Originally written in 1969, The Sinking Of The Titanic is an open, semi-aleatoric piece of music by Gavin Bryars that's been developed over the years into pieces of varying lengths (anywhere from fifteen minutes to over an hour), both as a sound installation and actual concert performance. It's already been put out in recorded form twice already (once as a live recording, and once as a studio piece), but now finds new life yet again on this limited edition release from Touch Records.
In terms of personnel assembled alone, this version of Sinking The Titanic starts with a solid foundation. Known for their performances of Philip Glass work (among others), Alter Ego is a music ensemble out of Italy that specializes in contemporary performances, while ambient/experimental musician Philip Jeck mans the turntables and Bryars himself provides upright bass. Going for the endurance record (at least on recorded versions), these performers stretch the piece out to over seventy minutes as they expand on ideas introduced in other performances while adding their own flavors as well.

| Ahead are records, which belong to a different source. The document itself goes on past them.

Relaxed structures from a DFT study of a stack of α-In2Se3-type Ga2Se3 (fourfold side up), α-In2Se3-type Ga2Se3 (fourfold side down) and α-In2Se3-type Ga2Se3 (fourfold side down) (bottom to top) in AcBbA BcCaB CaAbC stacking; sites lettered from the bottom, anions in capitals

They can include metastable forms, forms that only their symmetry keeps from distorting, and reference structures, such as a clean host or a free molecule. Many lattices were held, and may come from another functional.

A free-standing sheet (6 Ga and 9 Se atoms), relaxed in r2SCAN+rVV10:
15
Lattice="3.2704 -1.8882 0 3.2704 1.8882 0 0 0 40" pbc="T T F"
Se 0 0 7.283
Ga 4.361 0 8.516
Se 2.18 0 10.117
Ga 2.18 0 12.441
Se 0 0 13.574
Se 2.18 0 16.88
Ga 4.361 0 18.011
Se 4.361 0 20.336
Ga 0 0 21.935
Se 2.18 0 23.17
Se 4.361 0 26.404
Ga 0 0 27.534
Se 0 0 29.859
Ga 2.18 0 31.459
Se 4.361 0 32.692

A free-standing sheet (6 Ga and 9 Se atoms), relaxed in rev-vdW-DF2:
15
Lattice="3.2977 -1.9039 0 3.2977 1.9039 0 0 0 40" pbc="T T F"
Se 0 0 7.274
Ga 4.397 0 8.528
Se 2.198 0 10.13
Ga 2.198 0 12.484
Se 0 0 13.64
Se 2.198 0 16.856
Ga 4.397 0 18.008
Se 4.397 0 20.366
Ga 0 0 21.96
Se 2.198 0 23.221
Se 4.397 0 26.325
Ga 0 0 27.476
Se 0 0 29.834
Ga 2.198 0 31.434
Se 4.397 0 32.691

A free-standing sheet (6 Ga and 9 Se atoms), relaxed in optB86b-vdW:
15
Lattice="3.2911 -1.9001 0 3.2911 1.9001 0 0 0 40" pbc="T T F"
Se 0 0 7.28
Ga 4.388 0 8.534
Se 2.194 0 10.135
Ga 2.194 0 12.485
Se 0 0 13.643
Se 2.194 0 16.855
Ga 4.388 0 18.008
Se 4.388 0 20.363
Ga 0 0 21.956
Se 2.194 0 23.217
Se 4.388 0 26.324
Ga 0 0 27.477
Se 0 0 29.832
Ga 2.194 0 31.43
Se 4.388 0 32.688

A free-standing sheet (6 Ga and 9 Se atoms), relaxed in LDA:
15
Lattice="3.2352 -1.8678 0 3.2352 1.8678 0 0 0 40" pbc="T T F"
Se 0 0 7.548
Ga 4.314 0 8.784
Se 2.157 0 10.35
Ga 2.157 0 12.668
Se 0 0 13.808
Se 2.157 0 16.906
Ga 4.314 0 18.042
Se 4.314 0 20.364
Ga 0 0 21.924
Se 2.157 0 23.169
Se 4.314 0 26.157
Ga 0 0 27.293
Se 0 0 29.615
Ga 2.157 0 31.18
Se 4.314 0 32.419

The biggest difference here are probably the additions by Jeck, who creeps in and out of the mix while nearly always making his presence felt. At times, he coats the recording in a thin haze of his magic decaying dust, while in others he drifts away and lets the sad orchestration of Alter Ego and Bryars creep through. In fact, the entire long opening section sounds like backing music for a dive to the bottom of the ocean wreckage as Jeck adds crackling loops while deep string drones sweep behind it. Eventually, the cloudy water clears, and the sad melody of "Autumn" (a hymn that the onboard string quartet of the Titanic played as it went down) swirls in.
As the piece progresses, recordings of survivors talking about their memories of that night crop up, along with lost bits of music from the era and other sounds. In one completely unexpected move, Alter Ego teases out a beautiful, and slightly uplifting moment about an hour into the recording that takes the performance in a different direction if only for a moment. Even more than the other recorded versions, this new version seems to convey a real true sense of disintegration of both physical objects and memories themselves. Live instrumentation rises up out of murky depths and then fragments and falls apart while spoken passages appear out of a half-remembered haze and then get clouded again or simply overtaken.
Recorded live at the 49th International Festival of Contemporary Music at The Venice Biennale in 2005, The Sinking Of The Titanic (1969-) contains certain elements of both the recorded in an empty water-tower live version (which is now out-of-print) released on Crepuscule Records in 1990 and the Point Records version released in 1995. Although you can't hear any crowd noise, the soft reverb of the live setting and some of the other imperfections (such as the soft spittle noises on the reeds of the woodwinds) work nicely within the context of the piece. An average person probably doesn't need three different versions of this recording in their collection, but if you're a fan of ambient music or even modern classical and you don't yet have it, this may very well be the best version to get.